* [EXERCISE PROMPT] According to the excerpt about Kam's syndicated articles, how long did the writer's website traffic take to recover after it dropped overnight?

* [EXCERPT PROVIDED]
I have not shared this on social media but I'll mention it here. Despite publishing almost 900 of Kam's articles since the early years of AALBC's website and considering the Brother a friend. I had to stop publishing Kam's articles several years ago. Why, you might ask: Google.

 

You see a Google does not like syndicated content, which was Kam's business model.  The articles he wrote were published on, at his peak, over 100 websites and print publications — including many Black-owned newspapers.  He got a number of awards.  I attended one ceremony in which the Network Journal gave him an award and he attended a few of my events including a Black Pack Party almost exactly 10 years ago.

 

Back to Google.  One of the disastrous consequences of Google infamous Panda update is the sites publishing syndicated content were hurt. This was not a simple matter of Google picking a winner for whatever article was published and not ranking the others — no, Google punished the other websites. My traffic dropped overnight and took 5 years to recover — permanently and adversely altering the trajectory of the sites that survived and killing many more. Have you ever checked the traffic of the average Black-owned newspaper?

* [SOURCE MATERIAL]
DFT results

* HfTe2–ML MoSi2N4 interface: r2SCAN+rVV10 with HSE06 band edges (remark: this method failed a lab check: a barrier's change between two contacts, against spectra) electron barrier height 1.22 eV, hole barrier height 1.157 eV
* NbC on InGaP2(110): r2SCAN with HSE06 band edges (remark: this method failed a lab check: a barrier's change between two contacts on one III–V crystal; this method failed a lab check: a barrier's change between two nitrides or other such compounds on Si or Ge) electron barrier height 0.64 eV, hole barrier height 1.10 eV
* YbHg(100)/IrF3(01-12): r2SCAN+rVV10 shortest nearest-neighbor distance across the interface 2.22 Å, interface dipole Δ -4.01 eV
* Ir(111) on a V2O5(001) (shcherbinaite type) substrate: r2SCAN+rVV10 (remark: this method failed a lab check: a work of adhesion's change between two substrates) work of interfacial separation per unit area 0.80 J m⁻², effective work of adhesion min(W_sep, 2γ_metal) 0.80 J m⁻², wetting angle 136 deg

* [RESULT] It took 5 years to recover.